You could say we stayed in Luxembourg without really seeing the place which would indeed be true. We didn’t make it to see the Capital with it’s old fortress walls and miles of underground Bock Casemates tunnels hewn directly into the rock. Nor did we see the forested plateaus of the Ardennes with its fairytale Bourscheid Castle. Alas, traveling is almost always like that. You visit a place only to realize there is so much more to see.
Perhaps some other time we’ll come back to explore this enigma of a spot again, but for now we’re driving with a purpose. Tomorrow we hit Germany and a few days after that we’ll be home. Well, home for me anyway. And I simply cannot wait to share it with you!
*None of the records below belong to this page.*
Predictions of a model fitted to DFT for known or invented materials (not simulated directly).

ML-r2SCAN run on NaSr3SbO6 (space group R-3c) finished: longitudinal wave speed cL = 5.86 km/s
ML-r2SCAN+rVV10 run on CuIn3As2S2 (space group P-4m2) finished: longitudinal wave speed cL = 4.39 km/s
ML-r2SCAN run on Al2Au3ZnRu4 (space group P-4m2) finished: longitudinal wave speed cL = 4.67 km/s
ML-r2SCAN run on Zr3AgN (space group Cmcm) finished: longitudinal wave speed cL = 5.65 km/s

Formula & Symmetry & Method & Long-wavelength limit of the optical refractive index n_∞ \\
\hline
Cu2PtO4 & I41/a & ML-r2SCAN+U shifted to the HSE06 gap & 2.8 \\
calcium scandium oxide Ca₃Sc₄O₉ & R3 & ML-r2SCAN shifted to the HSE06 gap & 1.9 \\
TlBO₃ & Cc & ML-r2SCAN shifted to the HSE06 gap & 2.0 \\
Cs₆CrFe₂Ag₃O₉ & I4mm & ML-r2SCAN+U shifted to the HSE06 gap & 1.9 \\
cadmium scandium oxide CdSc₂O₄ & Imma & ML-r2SCAN shifted to the HSE06 gap & 2.0 \\
NASICON-type silver zirconium phosphate & - & ML-r2SCAN shifted to the HSE06 gap & 1.7 \\
Sb₃ICl₂O₃ & I4/mmm & ML-r2SCAN+rVV10 shifted to the HSE06 gap & 2.6 \\
barium magnesium selenide Ba₂MgSe₃ & Pnma & ML-r2SCAN+rVV10 shifted to the HSE06 gap & 2.2 \\
SeO3 & Pm & ML-r2SCAN shifted to the HSE06 gap & 1.8 \\
FrLa(SO₄)₂ & P2/c & ML-r2SCAN shifted to the HSE06 gap & 1.6 \\
LaGeIrO₆ & P3̄1c & ML-r2SCAN shifted to the HSE06 gap & 2.5 \\
Na2MgCrH7 & Imma & ML-r2SCAN+U shifted to the HSE06 gap & 1.8 \\
rubidium zirconium nickel oxide Rb₂ZrNiO₄ & P2/m & ML-r2SCAN+U shifted to the HSE06 gap & 1.9 \\
scandium tantalum niobium oxide Sc₂TaNbO₈ & P2/m & ML-r2SCAN shifted to the HSE06 gap & 2.1 \\
magnesium cobalt fluoride Mg₂Co₂F₁₁ & P2₁/m & ML-r2SCAN+U shifted to the HSE06 gap & 1.6 \\
Sb₂TeSe₂ & C2/m & ML-r2SCAN+rVV10 shifted to the HSE06 gap & 4.2 \\
lead cadmium plutonium oxide Pb₂CdPuO₆ & C2/m & ML-r2SCAN+U shifted to the HSE06 gap & 2.4 \\
iron silver bromide FeAgBr₄ & P4̄2c & ML-r2SCAN+rVV10 shifted to the HSE06 gap & 2.0 \\
LaScO2S & P4mm & ML-r2SCAN shifted to the HSE06 gap & 2.1 \\
H₂Sc(CO₃)(PO₄) & P2₁/m & ML-r2SCAN shifted to the HSE06 gap & 1.6 \\
Ac₂Be₂GeO₇ & P4̄2₁m & ML-r2SCAN shifted to the HSE06 gap & 1.8 \\
Y(OH)2Br & P21/m & ML-r2SCAN shifted to the HSE06 gap & 1.9 \\
sodium zinc indium hydride NaZnInH₆ & P3̄1c & ML-r2SCAN+U shifted to the HSE06 gap & 1.8 \\
Ra₄SbAsO & I4mm & ML-r2SCAN+rVV10 shifted to the HSE06 gap & 2.8 \\
cerium tungsten oxide CeWO₅ & C2/c & ML-r2SCAN shifted to the HSE06 gap & 2.2 \\
C5H5I9S6 & P-1 & ML-r2SCAN+rVV10 shifted to the HSE06 gap & 2.4 \\
hafnium tantalum molybdenum oxide HfTaMoO₆ & P3̄1c & ML-r2SCAN shifted to the HSE06 gap & 2.3 \\
barium bismuth gold telluride BaBiAuTe₃ & P2₁/m & ML-r2SCAN shifted to the HSE06 gap+SOC & 3.7 \\
Zn3InRhO6 & R3m & ML-r2SCAN shifted to the HSE06 gap & 2.1 \\
CaScSbO₆ & C2/c & ML-r2SCAN+U shifted to the HSE06 gap & 1.9 \\
aluminum tin tantalum oxide AlSnTaO₆ & P4̄2₁m & ML-r2SCAN+rVV10 shifted to the HSE06 gap & 2.0 \\
barium calcium arsenide BaCa₂As₂ & P3̄m1 & ML-r2SCAN+rVV10 shifted to the HSE06 gap & 2.6 \\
# Learned estimates of DFT results for known or invented materials (not calculations)

crystal & method & remark & result \\
\hline
a-Si0.8P0.2O1.38N0.35 on GaN & ML-r2SCAN with hybrid band edges & a learned potential made the glass; this method failed a lab check & electron barrier 3.8 eV \\
non-crystalline silicon tantalum oxynitride (Si0.91Ta0.09O0.818N0.818) & ML-r2SCAN+rVV10 & a learned potential made the glass & density 3.4 g/cm³ \\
Estimates, from a fitted model

Table. ML-estimated band gap [eV].
AlTa4Se8 | 0.19
RbNaZrTe3 | 1.02
Cu2ZnSn0.09Ge0.91S4 | 2.05
Cs2SnBr2.17Cl3.83 | 3.83
NaTa3(TeO6)2 | 4.09
YMgAsO | 2.07
orthorhombic CsSmCuS3 (No. 63) | 1.91
Sn2CdSe3 | 0.85
NaAlS2 | 4.34
MgCa2V3O8 | 0.99
AgBiOCl2 | 2.41
Sm0.4La1.6O3 | 5.09
Nd4RuO4Se4 | 0.63
Co2SiGeTe6 | 0.45
Ca2Sc3Ga7O17 | 4.97
Os0.95Ru0.05O4 | 3.27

See you there, my friends…
** Devastating Rains: We didn’t know it at the time, but the rain we saw our first week on the road was just a small precursor to the devastating floods that hit Germany, Belgium, the Netherlands and some parts of Luxembourg just a few days later on July 15th. Thousands of people were evacuated from their homes, and many tragically lost their lives. We were incredibly lucky that we passed through Germany just prior to this, but our thoughts remain with all those who were impacted. It will take a long time to re-build what has been lost.